Judging from this shelf, the show was themed in different ways, including color and materials.
Hey Susan…thank you! (Great haircut too…)
Susan even took a shot of my page in the catalog. Cool! I ordered the catalog, a great effort put together by Curator Catherine Alice Michaelis. Great way to support the show and celebrate the works it brought together.
Story Time: BedTime Story I
I showed a work titled “BedTime Story I“, featuring, or shall I say employing tiny masks; faces of clay, made by my Mother, the ceramicist Judy Disman.
My Mom had made these tiny faces of clay expressly for me to use in and on my artists’ books, even making tiny holes in them so they could be sewed into and onto the book structures and become integral to them.
The faces were a natural for a piece about “bed”, and made the book into a more literal narrative then I had originally intended. I work fairly abstractly, though still in a loose book format, and the addition of representational elements changed the feeling of the piece. It could then be “read” more literally.
The faces even became interactive, with two of them contemplating each other.
Others became sentinels, gazing benevolently out from their “beds”.
Far from creating an image of sleep, the faces express the experience of being wide awake, perhaps listening to, creating, or becoming a story. A bed time story.

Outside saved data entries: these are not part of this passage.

Simulation summary

## In-Ga-Zn oxide (amorphous, 1:1:2 metal atomic ratio), Zn atom (bonded to 4 O; 3.29 Å from the defect) at interstitial H (charge +1; as a hydroxyl; nearest metals Zn at 2.3 Å, In at 2.6 Å, In at 2.8 Å, Ga at 2.8 Å and Zn at 3.3 Å)
HSE06 on r²SCAN geometries results
remark: such values missed their lab check; a learned potential made the glass
quadrupole coupling C_Q of ⁶⁷Zn: 21.0 MHz

## a-In-Zn-O (cation ratio In:Zn = 1:5), Zn atom (bonded to 5 O; to 4 O without the defect; 3.55 Å from the defect) at an O vacancy (charge 0; the missing O was bonded to 4 Zn; nearest metals Zn at 1.7 Å, Zn at 1.9 Å, Zn at 2.1 Å, Zn at 2.8 Å and Zn at 2.9 Å)
DFT (r2SCAN) results
remark: such values missed their lab check; a learned potential made the glass; it may ionize in a larger cell
quadrupole coupling C_Q of ⁶⁷Zn: 17.0 MHz
field-gradient asymmetry η: 0.76

## amorphous In-Ga-Zn oxide (In:Ga:Zn = 2:1:2), Zn atom (neighbours O at 1.84, 1.93, 1.97 and 2.12 Å; nearest metal In at 2.85 Å; 3.42 Å from the defect) at interstitial H (charge +1; as a hydroxyl; nearest metals In at 2.5 Å, In at 2.7 Å, In at 2.8 Å, Zn at 2.8 Å and In at 2.9 Å)
HSE06 on r²SCAN geometries results
remark: such values missed their lab check; a learned potential made the glass; includes a lasting rearrangement of the glass; the sign means little, as η is near 1
quadrupole coupling C_Q of ⁶⁷Zn: 28.2 MHz
field-gradient asymmetry η: 0.97

## In-Ga-Zn oxide (amorphous, 5:1:6 metal atomic ratio), Zn atom (bonded to 5 O; 3.97 Å from the defect) at an O vacancy (charge 0; the missing O was bonded to 1 In and 3 Zn; nearest metals In at 1.5 Å, Zn at 1.5 Å, Zn at 2.4 Å, Zn at 2.9 Å and In at 3.5 Å)
DFT (r2SCAN) results
remark: such values missed their lab check; a learned potential made the glass; it may ionize in a larger cell
quadrupole coupling C_Q of ⁶⁷Zn: -26.9 MHz
field-gradient asymmetry η: 0.55

## amorphous In-Ga-Zn oxide (In:Ga:Zn = 3:1:2), Zn atom (bonded to 4 O; 3.23 Å from the defect) at an O vacancy holding one H (charge -1; as H on metal; the missing O was bonded to 3 In and 1 Zn; nearest metals Zn at 1.7 Å, In at 2.1 Å, In at 2.4 Å, In at 2.5 Å and In at 3.5 Å)
LAK on r²SCAN geometries results
remark: such values missed their lab check; a learned potential made the glass; it may ionize in a larger cell; metals trap two of the electrons, and in HSE06 such forms are almost never as stable as charge +1
quadrupole coupling C_Q of ⁶⁷Zn: 27.7 MHz

## amorphous InGaZnO4, Zn atom (bonded to 4 O; to 5 O without the defect; 3.73 Å from the defect) at interstitial H (charge -1; as H on metal; nearest metals Zn at 1.7 Å, In at 1.8 Å, Zn at 2.8 Å, In at 2.8 Å and Ga at 2.9 Å)
DFT (r2SCAN) results
remark: such values missed their lab check; a learned potential made the glass; usually not the lowest form at this charge; the sign means little, as η is near 1
quadrupole coupling C_Q of ⁶⁷Zn: -28.7 MHz
field-gradient asymmetry η: 0.90

## In-Ga-Zn oxide (amorphous, 4:2:3 metal atomic ratio), Zn atom (bonded to 4 O; 2.35 Å from the defect) at interstitial H (charge -1; as a hydroxyl; nearest metals Zn at 2.3 Å, Zn at 2.5 Å, Zn at 2.7 Å, In at 2.7 Å and In at 2.8 Å)
DFT (r2SCAN) results
remark: such values missed their lab check; a learned potential made the glass; it may ionize in a larger cell; metals trap two of the electrons, and in HSE06 such forms are almost never as stable as charge +1
quadrupole coupling C_Q of ⁶⁷Zn: 11.7 MHz
field-gradient asymmetry η: 0.83

## a-In-Zn-O (cation ratio In:Zn = 1:3), Zn atom (bonded to 4 O at 1.92 to 2.01 Å), defect-free, melt-quenched sample 1
r²SCAN with semicore states results
remark: such values missed their lab check; a learned potential made the glass; the sign means little, as η is near 1
quadrupole coupling C_Q of ⁶⁷Zn: -10.5 MHz

## In-Ga-Zn oxide (amorphous, 2:2:1 metal atomic ratio), Zn atom (bonded to 4 O at 1.85 to 2.13 Å), defect-free, melt-quenched sample 6
DFT (r2SCAN) results
remark: such values missed their lab check; a learned potential made the glass
quadrupole coupling C_Q of ⁶⁷Zn: -31.3 MHz
field-gradient asymmetry η: 0.54

## In-Ga-Zn oxide (amorphous, 1:3:6 metal atomic ratio), Zn atom (bonded to 5 O at 2.02 to 2.31 Å), defect-free, melt-quenched sample 1
DFT (r2SCAN) results
remark: such values missed their lab check; a learned potential made the glass
quadrupole coupling C_Q of ⁶⁷Zn: -16.7 MHz
field-gradient asymmetry η: 0.65

## In-Ga-Zn oxide (amorphous, 2:1:1 metal atomic ratio), Zn atom (with a share of the trapped electrons; neighbours O at 2.00, 2.00 and 2.02 Å; nearest metal In at 2.85 Å; 1.43 Å from the defect) at an O vacancy (charge 0; the missing O was bonded to 2 In, 1 Ga and 1 Zn; nearest metals Zn at 1.4 Å, In at 2.3 Å, In at 2.4 Å, Ga at 2.4 Å and Zn at 3.5 Å)
DFT (r2SCAN) results
remark: such values missed their lab check; a learned potential made the glass; it may ionize in a larger cell; the sign means little, as η is near 1
quadrupole coupling C_Q of ⁶⁷Zn: -16.3 MHz
field-gradient asymmetry η: 0.92

## In-Ga-Zn oxide (amorphous, 2:1:3 metal atomic ratio), Zn atom (bonded to 4 O; 3.85 Å from the defect) at an O vacancy (charge +2; the missing O was bonded to 2 In, 1 Ga and 1 Zn; nearest metals In at 2.4 Å, In at 2.5 Å, Zn at 2.6 Å, Ga at 2.8 Å and Zn at 2.9 Å)
LAK on r²SCAN geometries results
remark: such values missed their lab check; a learned potential made the glass
quadrupole coupling C_Q of ⁶⁷Zn: 26.1 MHz

## In-Ga-Zn oxide (amorphous, 1:3:2 metal atomic ratio), Zn atom (bonded to 4 O at 1.91 to 2.01 Å), defect-free, melt-quenched sample 1
HSE06 on r²SCAN geometries results
remark: such values missed their lab check; a learned potential made the glass
quadrupole coupling C_Q of ⁶⁷Zn: 22.5 MHz

## amorphous In-Zn oxide (In:Zn = 2:1), Zn atom (bonded to 4 O at 1.91 to 2.09 Å), defect-free, quenched sample 2
r²SCAN with semicore states results
remark: such values missed their lab check; a learned potential made the glass
quadrupole coupling C_Q of ⁶⁷Zn: 24.7 MHz

## In-Ga-Zn oxide (amorphous, 5:1:3 metal atomic ratio), Zn atom (bonded to 4 O; 2.74 Å from the defect) at an O vacancy (charge 0; the missing O was bonded to 2 In and 2 Zn; nearest metals Zn at 1.7 Å, Zn at 1.8 Å, In at 2.4 Å, In at 2.7 Å and Zn at 2.7 Å)
DFT (r2SCAN) results
remark: such values missed their lab check; a learned potential made the glass
quadrupole coupling C_Q of ⁶⁷Zn: 24.5 MHz
field-gradient asymmetry η: 0.15

## a-In-Zn-O (cation ratio In:Zn = 1:2), Zn atom (bonded to 4 O; 3.32 Å from the defect) at an O vacancy (charge 0; the missing O was bonded to 1 In and 3 Zn; nearest metals In at 1.9 Å, Zn at 2.0 Å, Zn at 2.5 Å, Zn at 2.6 Å and Zn at 3.3 Å)
HSE06 on r²SCAN geometries results
remark: such values missed their lab check; a learned potential made the glass; the structure isn't a minimum in HSE06; includes a lasting rearrangement of the glass; the sign means little, as η is near 1
quadrupole coupling C_Q of ⁶⁷Zn: -10.9 MHz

The faces become the actors in the story, played out through the pages of the book. Each viewer will read the story in their own way, and reach their own conclusions about it.
We may wonder what the beings or characters expressed or indicated by the faces are thinking, and if they are having sleepless nights. Perhaps they are worried under their smiling visages. Perhaps they are presenting to us a mask, and there are dreams and roiling emotions, even nightmares, underneath.
Perhaps formal, textural, decorative, haptic or totemic qualities of the work will prevail for some. In any event, BedTime Story I was a pleasure to make.
Again, Mom, thank you for the collaboration, and for creating these tiny pieces for me.
It was great to work with you. Sweet dreams.